I have some data in a database which was inputted by a user as "BTS⚾️>BTS", i.e. "BTS" + the baseball emoji + ">BTS" + the microphone emoji. When I read it from the database, decode it, and print it in Python 2, it displays the emojis correctly. But when I try to decode the same bytes in Python 3, it fails with a UnicodeDecodeError
.
The bytes in Python 2:
>>> data
'BTS\xe2\x9a\xbe\xef\xb8\x8f>BTS\xed\xa0\xbc\xed\xbe\xa4'
Decoding these as UTF-8 outputs this unicode string:
>>> 'BTS\xe2\x9a\xbe\xef\xb8\x8f>BTS\xed\xa0\xbc\xed\xbe\xa4'.decode('utf_8')

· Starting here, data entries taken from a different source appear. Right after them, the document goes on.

Calculated properties

Li$_2$O$_2$ in R3m
functional: DFT (r2SCAN)
magnetic moment per atom: 0.00 μ_B/atom

Cs$_4$Ba$_3$Bi(CO$_3$)$_4$SeF$_3$ in Pmm2
functional: rev-vdW-DF2
E$_{form}$: -2.21 eV atom⁻¹

PaS in Fm-3m
functional: DFT (r2SCAN)
magnetic moment per atom: 0.40 μ_B/atom

HgGaAlGeAs$_4$ in P222
functional: DFT (r2SCAN)
shear modulus: 36 GPa
modulus of elasticity: 90 GPa

ordered Mg$_{0.5}$Zn$_{0.5}$O in P3m1, temperature: 300, grain: 20
functional: DFT (r2SCAN)
max. principal κ$_L$ (300 K, BTE, r2SCAN): 51.04 W/m·K
r2SCAN-BTE orientationally averaged lattice thermal conductivity at 300 K in the isotopically pure limit: 49.99 W/m·K
fractional four-phonon contribution to the inverse lifetime of heat-carrying phonons at 300 K from Boltzmann transport theory at the r2SCAN level: 6.8 %
Λ$_{50}$ at 300 K (phonon BTE, r2SCAN): 78.5 nm
κ$_{lat}$ along the a axis at 300 K from the phonon Boltzmann equation in r2SCAN: 51.04 W/m·K
lattice thermal conductivity along the b axis at 300 K (BTE, r2SCAN): 51.04 W/m·K

K$_2$MoO$_4$ in C2/m, (11-1) face
functional: r²SCAN+rVV10
surface energy per unit area: 0.37 J/m^2

Y$_2$Sb$_2$B$_3$N$_3$Te$_6$ in P3
functional: rev-vdW-DF2
E$_{form}$: -0.96 eV atom⁻¹

Sn4GePI in I-4, (110) surface
functional: DFT (r2SCAN)
E$_{vac}$ − E$_{VBM}$: 4.80 eV

Sn2TeSe in P21, (121) surface
functional: r²SCAN+rVV10
surface energy per unit area: 0.34 J/m^2

Ba$_{11}$AlSb$_3$As$_6$ in Iba2
functional: DFT (r2SCAN)
K$_0$: 26 GPa

CsKSn$_2$Sb$_2$ in P3m1, temperature: 300, bands: hse06, carriers: electrons, doping: 19
functional: AMSET without the carriers' screening of phonons (r²SCAN's bands fitted to HSE06's, with spin-orbit coupling)
AMSET thermopower at n = 10¹⁹ cm⁻³ and T = 300 K: -111 uV/K
maximum n-type power factor at 300 K (AMSET): 17.1 μW/(cm K²)
n-type PF_max at 300 K (AMSET, best axis): 21.9 μW/(cm K²)
n-type power factor anisotropy at 300 K (AMSET, best-axis peak over worst-axis value at the same doping): 2.5
peak dimensionless figure of merit for electron carriers at 300 K with an assumed phonon thermal conductivity κ$_{ph}$: 0.22

Ba$_2$AgF$_8$ in Immm, (112) face
functional: DFT (r2SCAN)
surface energy per unit area: 0.30 J/m^2

Sn$_2$As$_5$ in C2/m
functional: DFT (r2SCAN)
E$_{form}$: -0.02 eV atom⁻¹

Hf$_2$BeAs$_2$ in P6$_3$/mmc
functional: DFT (r2SCAN)
volume per atom: 16.7 Å^3/atom

Cu$_2$CdO$_4$ in P2/c
functional: Meep, on r²SCAN+U with the gap of HSE06
ER of the wire-grid polarizer (WGP) at 365 nm: 16.3 dB
wire grid polarizer transmission (365 nm): 73 %

Sc2GeSe4 in R-3m
functional: Meep, on r²SCAN+rVV10 with the gap of HSE06
ER of the wire-grid polarizer (WGP) at 365 nm: 59.2 dB
wire grid polarizer transmission (365 nm): 57 %

InSb10Te in P3m1
functional: r²SCAN+rVV10
shear modulus: 22 GPa
modulus of elasticity: 55 GPa

ScZr$_4$Ru$_3$ in P4/mmm
functional: DFT-PBEsol
magnetic moment per atom: 0.00 μ_B/atom

TiCo$_4$Be$_3$ in P4/mmm
functional: DFT-PBEsol
E$_{form}$: -0.39 eV atom⁻¹

Pb$_2$ThZrO$_6$ in P4bm, (001) face
functional: DFT (r2SCAN)
surface energy per unit area: 0.06 J/m^2

Be$_2$SiO$_4$ in I-42d, (110) face
functional: DFT (r2SCAN)
surface energy per unit area: 1.14 J/m^2

ilmenite-type MgGeO$_3$, temperature: 300, grain: 20
functional: Boltzmann equation in r²SCAN
κ$_l$,avg (300 K, phonon BTE, r2SCAN): 16.96 W/m·K
r2SCAN BTE phonon thermal conductivity κ$_{ph}$ in the direction of poorest heat conduction at 300 K: 14.66 W/m·K
lattice thermal conductivity anisotropy ratio κ$_{max}$/κ$_{min}$ at 300 K (BTE, r2SCAN): 1.23
average frequency-normalised phonon linewidth at 300 K (Boltzmann transport, r2SCAN): 1.16 %
fractional contribution of intermode tunnelling to κ$_{ph}$ at T = 300 K from the phonon Boltzmann equation in r2SCAN: 2.15 %
average lattice thermal conductivity at 300 K for a grain size of 20 nm (r2SCAN): 5.7 W/m·K

β-PtO$_2$ in Pnnm
functional: r²SCAN+U
E$_{form}$: -0.72 eV atom⁻¹
observed: PtO2 (phase not stated): formation enthalpy = -133.98 kJ/mol (298 K)

AlHfBO$_5$ in C2/c
functional: hybrid DFT (HSE06)
calculated minimum vertical gap between the valence and conduction bands: 5.78 eV
calculated band-gap energy (incl. SOC): 5.77 eV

zinc-blende CdS in F-43m, Ni on Cd's site | r2SCAN with HSE06 band edges (remark: less sure for a partly filled d or f shell; this method missed its lab check) | (0/1+) donor level above the valence band 0.48 eV | donor ionization energy (0/1+) 1.63 eV
monoclinic hafnia, H_i–N_i complex, net spin 1 μB at charge -1 and 0 μB at charge -2, in a metastable form at charge -2 | hybrid DFT (HSE06) (remark: one charge is never the lowest (negative U); the same atoms are lower as another defect) | (2-/1-) double acceptor level above the valence band 2.85 eV | (2-/1-) double acceptor level below the conduction band 2.87 eV
β-silicon nitride in P63/m, C_N–O_i complex, in its lowest form at each charge | DFT (r2SCAN) (remark: its two charges lie on unlike sites or axes; not checked against measurements) | (0/1+) donor level above the valence band 0.58 eV | pressure dependence of the (+1/0) level above EV, d(ET − EV)/dP -49 meV/GPa | pressure derivative of the (+1/0) level depth below the conduction-band minimum 64 meV/GPa
2H-tungsten diselenide in P63/mmc, La_W center | hybrid DFT (HSE06) (remark: the carriers may be the host's own; not converged with the cell's size; less sure for a partly filled d or f shell; not checked against measurements) | acceptor ionization energy (1-/0) 0.41 eV | (1-/0) acceptor level below the conduction band 1.10 eV | (2-/1-) double acceptor level above the valence band 0.86 eV | (2-/1-) double acceptor level below the conduction band 0.65 eV
Te atom at an interstitial site inside a suspended 2H-WTe2 monolayer | r2SCAN+rVV10 (remark: the same atoms are lower as another defect; such values missed their lab check) | (0/1+) donor level above the valence band 0.35 eV | donor ionization energy (0/1+) 0.83 eV | charge-state transition energy E(+1/0) on the absolute vacuum scale -4.53 eV | acceptor ionization energy (1-/0) 1.14 eV | (1-/0) acceptor level below the conduction band 0.03 eV | charge-state transition energy E(0/-1) on the absolute vacuum scale -3.73 eV
w-indium(III) nitride, P_i center | HSE06 + a hydrogenic model with r2SCAN's band mass (remark: an unsure finite-size correction; a lower state may be missing; this method missed its lab check) | (3+/4+) transition level above the valence band 0.59 eV | (3+/4+) transition level below the conduction band 0.09 eV | (2+/3+) triple donor level above the valence band 0.63 eV | (2+/3+) triple donor level below the conduction band 0.05 eV | (1+/2+) double donor level above the valence band 0.66 eV | (1+/2+) double donor level below the conduction band 0.02 eV
IGZO in P2/m, Al_Ga–N_O complex, with its cations ordered, in its lowest form at each charge | DFT (r2SCAN) (remark: the pair may not be bound; its two charges lie on unlike sites or axes; not checked against measurements) | acceptor ionization energy (1-/0) 1.40 eV | pressure dependence of the (0/-1) level above EV, d(ET − EV)/dP -5 meV/GPa | pressure derivative of the (0/-1) level depth below the conduction-band minimum 25 meV/GPa
interstitial Ti inside the layer in free-standing monolayer 2H-MoSe2 | r2SCAN+rVV10 + spin-orbit coupling (remark: the same atoms are lower as another defect; such values missed their lab check) | (0/1+) donor level above the valence band -0.04 eV | donor ionization energy (0/1+) 1.50 eV | charge-state transition energy E(+1/0) on the absolute vacuum scale -5.52 eV | acceptor ionization energy (1-/0) 1.47 eV | (1-/0) acceptor level below the conduction band -0.01 eV | charge-state transition energy E(0/-1) on the absolute vacuum scale -4.01 eV
zinc-blende gallium(III) phosphide in F-43m, V_P–H_i complex, in its lowest form at each charge | hybrid DFT (HSE06) (remark: not checked against measurements) | acceptor ionization energy (1-/0) 1.63 eV | pressure dependence of the (0/-1) level above EV, d(ET − EV)/dP 9 meV/GPa | pressure derivative of the (0/-1) level depth below the conduction-band minimum -29 meV/GPa
ordered Hf0.5Zr0.5O2 in P21, Si_O center, an ordered alloy, on the 2a site with 2 Zr + 1 Hf + 1 O neighbours at a mean 2.21 Å | r2SCAN with HSE06 band edges (remark: the host's gap may be too narrow) | (2-/0) transition level above the valence band 4.52 eV | (2-/0) transition level below the conduction band 1.19 eV
cubic calcium fluoride, vanadium dopant on a Ca site | r2SCAN with HSE06 band edges (remark: less sure for a partly filled d or f shell; a charge may not be stable; an unsure finite-size correction; the host's gap may be too narrow; this method missed its lab check) | (3-/2-) triple acceptor level above the valence band 9.43 eV | (3-/2-) triple acceptor level below the conduction band 0.01 eV
Pb_i in amorphous Al2O3, mean over cells' lowest sites | PBEsol on r2SCAN geometries (remark: not checked against measurements; a learned potential made the glass; charge or spin leaves the guest in some cells; this method may prefer other sites) | (0/2+) transition level above the valence band 2.52 eV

Calculated properties

r2SCAN+D3(BJ) predicts that Ca1 Mn2 O8 (space group P-3m1) has a V/N of 14.2 A^3/atom.

PBEsol gives S2 Sn1 Sr1 (space group Cm) a lowest optical phonon frequency at Γ (imaginary shown as negative) of -36.24 cm⁻¹.

r2SCAN gives Cu5 Ni1 (space group P4/mmm) a lowest optical phonon frequency at Γ (imaginary shown as negative) of 94.82 cm⁻¹.

HSE06 gives NiAs-type chromium monoselenide (remark: not the ground state) an E_form of -0.75 eV atom⁻¹.

WC gives Cs1 Rb3 S2 (space group P-4m2) a V/N of 39.3 A^3/atom.

LAK gives Ga3 P1 Sb2 (space group P3m1) a computed energy band gap of 0.00 eV.

r2SCAN+rVV10 predicts that As2 Pb1 Te4 (space group R-3m) (remark: without LO-TO splitting) has a highest optical phonon frequency at Γ of 192 cm⁻¹.

PBEsol predicts that Ag3 Hf1 Ti2 (space group P4/mmm) has a near-Fermi-level density of states (DOS, window half-width ≈ 0.2 eV) of 1.161 states/eV per atom.

r2SCAN50 predicts that RbTaO3 (space group Pm-3m) (on the lattice of KTaO3) has a computed smallest direct gap of 7.119 eV.

PBEsol predicts that O7 Si2 Sr1 Ti1 (space group Cmcm) has a V/N of 12.4 A^3/atom.

PET-OMAD-S (machine-learned potential) predicts that Hg1 K2 Sn1 Te4 (space group I-42m) has an E_form of -0.55 eV atom⁻¹.

PBEsol predicts that Au1 V1 (space group P4/nmm) (at 16 GPa) has a lowest optical phonon frequency at Γ (imaginary shown as negative) of 114.6 cm⁻¹.

HISS predicts that Ce1 Hg2 Sr1 (space group P4/mmm) has a net spin moment of 0.31 Bohr magnetons per atom.

r2SCAN gives Ag1 F2 K1 (space group P63/mmc) (+1.5% biaxial strain in the (11-20) plane) a V/N of 16.6 A^3/atom.

r2SCAN gives L12 Fe3Ge (-1.6% biaxial strain in the (001) plane) a V/N of 12.2 A^3/atom. When unstrained Fe3Ge (P63/mmc) is measured, the volume is 12.21 Å³/atom (diffraction).

MACE-MPA-0 (machine-learned potential) gives InAl3N3As (space group R3m) (+1.5% biaxial strain in the (0001) plane, other dimensions held) an E_strain of 5.453 meV/atom and a mean in-plane normal stress in the tension-positive convention of 3.907 GPa.

HSE06 predicts that Co1 Cu1 Pt1 Ti1 (space group F-43m) has an E_form of -0.34 eV atom⁻¹.

HSE06 predicts that Au2 Ca1 Ga1 Ge1 (space group I4mm) has a computed energy band gap of 0.00 eV.

PBEsol gives F4 Tl2 V1 (space group I4/mmm) (+2.4% biaxial strain in the (001) plane) a V/N of 17.0 A^3/atom.

PBEsol predicts that Au1 In1 Ni1 (space group Imma) (+2% uniaxial strain along [010]) has a computed energy band gap of 0.00 eV.

rMS-RPBEl predicts that Al1 Au1 O8 Se2 (space group C2/m) has a V/N of 16.6 A^3/atom.

HSE06 gives Ca1 Ga1 Mg1 Sr1 (space group F-43m) a B_0 of 28 GPa.

r2SCAN+rVV10 predicts that paramontroseite vanadium(IV) oxide (+1.2% biaxial strain in the (010) plane) has a net spin moment of 0.33 Bohr magnetons per atom.

PBEsol predicts that Cs2 F6 K1 Na3 (space group C2) (remark: without LO-TO splitting) has a highest optical phonon frequency at Γ of 334 cm⁻¹.

r2SCAN gives Cd1 Mg1 Se4 Zn2 (space group P-42m) an E_form of -0.97 eV atom⁻¹.

r2SCAN predicts that Ag5 Sc1 Sr1 (space group I-4m2) has a ρ of 7.506 g/cm³, an average nearest-neighbour interatomic distance of 2.859 Å, a unit cell dimension a of 7.331 Å, a unit-cell parameter c of 5.531 Å and an average distance from the Sc site to its 10 nearest neighbors of 2.951 Å.

PBEsol gives CuHg2GaTe4 (space group I-42m) a lowest optical phonon frequency at Γ (imaginary shown as negative) of 32.52 cm⁻¹, a κ_l,avg (300 K) of 2.176 W/m-K, a lattice thermal conductivity perpendicular to the c axis at 300 K of 2.435 W/m-K, a κ_L along the c axis at 300 K of 1.659 W/m-K and a direction-averaged lattice contribution to the thermal conductivity at 300 K with every element isotopically pure of 2.189 W/m-K.

PET-OMAD-S+D3(BJ) (machine-learned potential) gives Hf1 Li1 Pb1 Rh1 (space group F-43m) a B_0 of 139 GPa.

r2SCAN gives C4 Hf1 Sn2 Ti1 (space group P3m1) (-3% biaxial strain in the (11-20) plane, other dimensions held) a total (electronic + ionic) dielectric constant of 16.4.

r2SCAN gives Ag1 Cd1 Cl2 I1 (space group Cm) a direction-averaged optical dielectric constant of 3.796 and a n_∞ (orientational average) of 1.948.

HISS gives 1T-palladium diselenide (space group P-3m1) (+1.5% shear strain between [0001] and [1-100]) a lowest optical phonon frequency at Γ (imaginary shown as negative) of 161.3 cm⁻¹.

PBEsol predicts that As1 Mg1 P1 Pb1 (space group I212121) has a B_0 of 49 GPa.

- rock-salt TaC (space group Fm-3m), (110) surface, 6.3 Å film: optB88-vdW D(E) averaged from about 0.2 eV below to about 0.2 eV above EF 0.416 states/eV per atom
- trigonal ordered Hf₀.₅Ti₀.₅S₂ (space group No. 164), point defect Nb_Ti, sublattice concentration 1/4: PBEsol computed E_LUMO − E_HOMO 0.000 eV
- CoSi₂ (cobalt disilicide), (110)-cut slab, ~8 Å thick: PBEsol D(E) averaged from about 0.2 eV below to about 0.2 eV above EF 0.656 states/eV per atom
- 2H-CuAlO2 (space group P63/mmc): HSE06 computed E_gap 3.28 eV
- cubic CsBi₂ (space group No. 227), point defect Sb_Bi, sublattice concentration 1/16: PBEsol unit cell dimension a 9.599 Å, avg. dopant–NN distance (6 neighbors) 3.365 Å, atomic volume change ΔΩ/Ω0 -0.609 %
- hexagonal CdS (cadmium monosulfide) (space group No. 186): PBE unit cell dimension a 4.186 Å, unit-cell edge length c 13.65 Å, density 4.634 g/cm^3, mean distance to the closest neighbouring atom 2.561 Å, minimum interatomic distance 2.560 Å [expt.: CdS (hexagonal, P63mc): density = 4.8 g/cm³]
- GeSi6C6Sn (space group Cm): r²SCAN D(E) averaged from about 0.4 eV below to about 0.4 eV above EF 0.103 states/eV per atom
- monoclinic MgZn₂O₃ (space group No. 8), neutral point defect V_O (site 2 of 6), 36-atom supercell: PBE computed widest band gap in the vicinity of the Fermi level 1.771 eV, computed E_LUMO − E_HOMO 1.771 eV [expt.: MgZn2O3 (alloy, P63mc): band gap = 3.99 eV (film, optical transmission)]
- monoclinic Ta₅VC₆ (space group No. 12): LDA formation energy -0.64 eV atom⁻¹
- trigonal ScGe₂InTe₅ (space group No. 156), point defect Sb_Te (site 1 of 5), 20% Sb doping: rev-vdW-DF2 unit cell dimension a 4.150 Å, unit-cell edge length c 17.39 Å, avg. dopant–NN distance (3 neighbors) 2.713 Å, atomic volume change ΔΩ/Ω0 -1.107 %
- rhombohedral VCo₂Ni (space group No. 166): PBEsol formation energy -0.24 eV atom⁻¹
- ferroelectric LiTaO3 (space group R3c): PBEsol computed E_gap 3.80 eV [expt.: band gap = 4.7 eV]
- CdSb (space group Pbca): MACE-MPA-0+D3(BJ) (machine-learned potential) formation energy 0.00 eV atom⁻¹ [expt.: formation enthalpy = -14.4 kJ/mol (298 K)]
- Ni2SeTe (space group P4mm), sheet, 1 layer: r²SCAN (remark: doubtful) work function φ 5.20 eV
- rhombohedral BiGaO₃ (space group No. 161), point defect N_O, 16.7% N doping: WC total magnetization of the cell 0.997 μ_B, maximum atom-resolved spin moment 0.452 μ_B
- Hf2S3Se (space group Cm), sheet, 1 layer: rVV10 mh* (harmonic average over directions) 0.219 mₑ
- InCu3O2 (space group R-3m), (0001) surface, 6.5 Å film: PBE+U computed min. direct gap 1.420 eV
- (010)-oriented orthorhombic ordered Sc₀.₆In₀.₂Al₀.₂N surface (space group No. 44), thickness t = 6.7 Å: r²SCAN surface formation energy 1.16 J m⁻²
- gamma-CuI (space group F-43m), neutral Cu vacancy, 32-atom cell: r²SCAN average outward displacement of the defect's nearest neighbors -0.039 Å, largest displacement of a host atom 0.055 Å
- α-sodium iridate: PBE volume 11.7 Å³/atom
- monoclinic PbCd₅Se₅Te (space group No. 8): HSE06@PBE computed E_gap 1.74 eV
- Na2CdPb (space group F-43m): r²SCAN D(E) averaged from about 0.4 eV below to about 0.4 eV above EF 0.142 states/eV per atom
- orthorhombic MoB₄ (molybdenum tetraboride) (space group No. 71), (110) surface, thickness t = 10.2 Å: PET-OMat-S (machine-learned potential) surface formation energy 1.86 J m⁻²
- rhombohedral Al₃NO₃ (space group No. 166), neutral point defect V_Al (next to 1 N and 3 O), 28-atom supercell: PBEsol total magnetization of the cell 3 μ_B
- monoclinic ordered CoGe₀.₅Si₀.₅ (space group No. 4): SevenNet-0 (machine-learned potential) volume 11.7 Å³/atom
- Al2B3As5 (space group Cm): PBEsol density 4.507 g/cm^3, mean distance to the closest neighbouring atom 2.152 Å, unit cell dimension a 12.16 Å, b-axis lattice constant 3.590 Å, unit-cell edge length c 8.903 Å, conventional-cell β 119.1 degrees
- monoclinic BaN₂ (barium diazenide) (space group No. 15), point defect Zr_Ba, 12.5% Zr doping: LAK D(E) averaged from about 0.4 eV below to about 0.4 eV above EF 0.524 states/eV per atom
- rhombohedral ordered GaAl₀.₇₅In₀.₂₅O₃ (space group No. 146): PBE formation energy -2.16 eV atom⁻¹
- InS (space group P-6m2), sheet, 2 layers: HSE06+D3(BJ) computed min. direct gap 2.307 eV [expt.: bulk InS (orthorhombic, Pnnm): smallest direct gap = 2.58 eV (single crystal, 10 K, optical absorption)]
- triclinic ordered CuInS₀.₅TeSe₀.₅ (space group No. 1): PBE volume 27.1 Å³/atom
- orthorhombic ordered GaP₀.₂₅Sb₀.₇₅ (space group No. 38), neutral point defect Pᵢ, 32-atom supercell: LAK computed widest band gap in the vicinity of the Fermi level 0.325 eV, computed E_LUMO − E_HOMO 0.000 eV
- TaSn3Se8 (space group C2/m), sheet, 1 layer: r2SCAN+rVV10 (remark: doubtful) D(E) averaged from about 0.2 eV below to about 0.2 eV above EF 0.231 states/eV per atom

u'BTS\u26be\ufe0f>BTS\U0001f3a4'
Printing that unicode string on my Mac displays the baseball and microphone emojis:
>>> print u'BTS\u26be\ufe0f>BTS\U0001f3a4'
BTS⚾️>BTS
However in Python 3, decoding the same bytes as UTF-8 gives me an error:
>>> b'BTS\xe2\x9a\xbe\xef\xb8\x8f>BTS\xed\xa0\xbc\xed\xbe\xa4'.decode('utf_8')
Traceback (most recent call last):
File "<stdin>", line 1, in <module>
UnicodeDecodeError: 'utf-8' codec can't decode byte 0xed in position 13: invalid continuation byte
In particular, it seems to take issue with the last 6 bytes (the microphone emoji):
>>> b'\xed\xa0\xbc\xed\xbe\xa4'.decode('utf_8')
Traceback (most recent call last):
File "<stdin>", line 1, in <module>
UnicodeDecodeError: 'utf-8' codec can't decode byte 0xed in position 0: invalid continuation byte
Furthermore, other tools, like this online hex to Unicode converter, tell me these bytes are not a valid Unicode character:
https://onlineutf8tools.com/convert-bytes-to-utf8?input=ed%20a0%20bc%20ed%20be%20a4
Why do Python 2 and whatever program encoded the user's input think these bytes are the microphone emoji, but Python 3 and other tools do not?